The second and equally important relationship God has with us through Jesus is here and now. Jesus loved Lazarus and Martha and Mary in this life, demonstrating the reality that God comes to us. Eternal life begins right now. We are to set aside our fear and live as if death has no power in our days. Jesus asks us to live as in life and in death we belong to God.

The people who learn to live with gusto and courage and swing out as wide as possible, in the face of death, do so with the confidence in Jesus now and Jesus’ ability to be the victor when all their strength and life is gone. These saints in our life realize before they die, they are to live and want the same for us…life.

Sixty-eight names are listed in our worship bulletin of congregants and family of members who have died since our last All Saints Day. If the past year has felt more grief-filled than others, you are correct. It seems wrong to calculate the significant percentage increase since last year, for these are names of beloved and not data points. But, pause and recognize the breadth and depth of grief among us.

Many of you recently buried a loved one. If you have not, you are sitting next to someone who is recreating a life with only memories. This is when the Church is to hold one another, be another’s strength until they are strong, tell the story of God’s love – not in words but with a brave presence and compassionate heart. This is when the church is to tell the story again of the last supper, when Jesus promised to be with each of us again in paradise.
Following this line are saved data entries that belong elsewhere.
Surrogate-model predictions

With ML-estimated r2SCAN+rVV10, we obtain for Zn(0001) on MgTiO3(10−14) (ilmenite structure) (remark: this method failed a lab check: a work of adhesion's change between two substrates) a work of separation (WoS) of 0.6 J/m^2.
Calculations on I4/m Hf5Te4(110) on Fd-3m TiW(110) [bcc (110)] with ML-estimated r2SCAN+rVV10 yield a work of interfacial separation of 2.2 J/m^2.
Calculations on Pn-3m SiC2N4(110) on I-42d AgGaTe2(101) with ML-estimated r2SCAN+rVV10 yield a work of interfacial separation of 0.4 J/m^2.
Calculations on Pmmn CuTe(001) on Fm-3m LaN(100) with ML-estimated r2SCAN+rVV10 (remark: this method failed a lab check: work of separation) yield a work of interfacial separation of 0.7 J/m^2.
Calculations on the cubic La(110)/W2C(010) interface with ML-estimated r2SCAN+rVV10 yield a work of interfacial separation of 3.9 J/m^2.
Calculations on the TaB(010)/K2PdCl4(001) interface with ML-estimated r2SCAN+rVV10 (remark: this method failed a lab check: work of separation) yield a work of interfacial separation of 0.4 J/m^2.
Calculations on the MgPd(111)/Ti3AlC(111) interface with ML-estimated r2SCAN+rVV10 yield a work of interfacial separation of 3.3 J/m^2.
Calculations on the Cr3C2(101)/CsF(100) interface with ML-estimated r2SCAN+rVV10 (remark: this method failed a lab check: work of separation) yield a work of interfacial separation of 0.7 J/m^2.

The classic movie Places in the Heart, about a segregated town in the midst of the depression, portrays in its final scene the communion of saints during Holy Communion. The audience sees Sally Field surrounded by people from her life. Some are alive and join her in worship. Some in the scene have moved out of town. Some have died yet appear in the scene as they did in life. All sit together, side by side, and participate in the passing of the bread. The visual reminds us that all believers of all time celebrate together the gift of God’s mercy and grace in Jesus Christ.
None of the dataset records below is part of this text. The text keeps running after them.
Surrogate-model predictions

We ran ML-estimated r2SCAN+rVV10 on Ir<sub>2</sub>Si (010) on Li (100) and found that its work of separation is 3 J/m².

We ran ML-estimated r2SCAN+rVV10 on ErAuSn (110) on MgF<sub>2</sub> (110) and found that its work of separation is 1.2 J/m².

We ran ML-estimated r2SCAN+rVV10 on CaPtO<sub>3</sub> (110) on LiTa<sub>3</sub>O<sub>8</sub> (110) and found that its work of separation is 1.9 J/m².

When TmIn<sub>3</sub> (110) on LaNi<sub>2</sub> (111) is calculated with ML-estimated r2SCAN+rVV10, the work of separation is 2.5 J/m².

Estimated by a model fitted to DFT

Task: estimate the ML-HSE result for a defect pair of a silver-for-hafnium substitution and a lithium-for-hafnium substitution in monoclinic HfO$_{2}$.
Answer: binding energy E$_{b}$ (neutral defects, positive = bound) 1.16 eV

When we celebrate Holy Communion, we do so with all the saints who have gone before. Siblings in different congregations, cities and countries are with us at the table. Those children who are away at college are, yet, with us.

We celebrate with the past, including those disciples at the last supper who handed to us this tradition to all those before us. We celebrate with those present and future believers in the communion of saints. We are tethered to one another through the one who came to be with us in all of life and through death…our savior Jesus Christ.


[1]  Fredrick Buechner. Wishful Thinking, a Seekers Guide, (San Francisco: HarperOne; Rev Exp edition, 1993) 102.

[2]  Frances Taylor Gench. Encounters with Jesus: Studies in the Gospel of John. (Louisville, KY: Westminster John Knox, 2007), 86.

[3]   The NRSV translation of this verse is “Jesus began to weep,” which faithfully indicates the verb tense in the Koine Greek. I chose the more familiar and oft memorized translation from the KJV, “Jesus wept” as this has been so meaningful for members throughout generations.

[4]  Fred Craddock, The Gospels, Interpreting the Text, (Nashville: Abingdon Press, 1981) 141.